The Eight Common Myths Of Horse Wagering

Squares don't bet enough and journalists don't know enough to have their words carry much weight so if you're curious about handicapping theory and betting practices, it's prudent to listen when those rare individuals who actually earn a living betting thoroughbred racing speak.

Armed with the premise that while conventional wisdom may be widely held, it's rarely wise, The Greek Sportsbook recently spoke with someone who has the talent and financial resources to beat the game. We asked him to list the most common errors made by the recreational bettor. The professional player calls them the "Eight Common Myths of Horse Betting."

Myth #1: It's important to pick winners.
"Actually, picking winners doesn't mean anything. It's irrelevant. If the object of the game is to make money then the way to do that is not by picking winners. You can pick 40 percent winners but if they average only even money, you're a loser. It's all about value. You have to bet overlays, not make wagers on the most likely winner. The key is picking good bets, not betting good picks."

Myth #2: Never let the price affect whether or not you bet a horse that you like.
"This could be the dumbest thing ever said about horse wagering. Of course price matters. That's part of determining value. A horse may be a good play at 3/1 but you wouldn't touch him at 8/5."

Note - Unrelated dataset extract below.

Compound	Space group	Theory	Magnetic moment per atom [μ_B/atom]
CaSi3S2	No. 166	r2SCAN	0.00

Myth #3: You have to be selective and pick your spots.
"Think of it this way, if you're the San Antonio Spurs, would you rather the NBA Championship be one game or a best-of-seven series? Anything can happen in one game but over the course of seven games, the best team usually wins. If you're a successful gambler, why risk serious money on just a few races where an unrealistic pace or a freak event can make you a loser? The wider the net is cast, the less of a factor luck becomes in the outcome. With access to so many tracks, there's no reason a player can't find a dozen decent plays a day."

Myth #4: Class will tell.
"Nowadays, there's no such thing as class. Before accurate speed figures were developed, people bet horses based on the company they kept. If a horse raced against top company, he was said to have class. What they really meant was that he had speed. A horse who wins an allowance race and moves up to a stakes race isn't going to look around in the starting gate and think, 'Oh my goodness, these are really good horses I'm facing today. I don't think I can win.' If he's fast enough, he can win. Of course, a horse who's moving up is likely to encounter a faster pace, which must be considered, too."

Myth #5: You can maximize your chances for success by specializing in certain areas of the game, such as sprints or grass races.
"No way. Gambling is about giving yourself the most options. Limiting yourself to certain situations confines your options.

Myth #6: You should bet more on horses you really like.
"More than any misconception, this myth probably illustrates the difference between how professionals and amateurs think. A professional gambler believes that if a horse is worth betting, it's worth betting significantly. Sophisticated bettors usually wager about the same amount on each race. The concept of a 'Best bet' is a media creation that is foreign to most professional horseplayers. Professional players believe all their bets are good ones; that's why they make them."
Myth #7: Statistical wagering trends are important.
"While technical analysis may be popular, it's rarely meaningful. I don't put much faith in percentages because most of it is just backfitting (making up a theory to fit a set of numbers)."

Myth #8: There are several tried and true rules of the game, such as 'Never bet on a horse to do something he hasn't done before;' 'Never bet 3-year-olds against older horses in the spring;' 'Never bet fillies against colts;' 'Never bet maidens versus winners;' 'Never bet the highest weighted horse on a muddy track;' which always should be followed.
"Some points of the game are debatable but those statements are so pathetic they should never have been said, written or printed. There are so many variables that have to be factored into each race that blanket statements of this type are stupid and the people who make them have less than no clue. You can and should go against any of these so-called rules if you're obtaining value."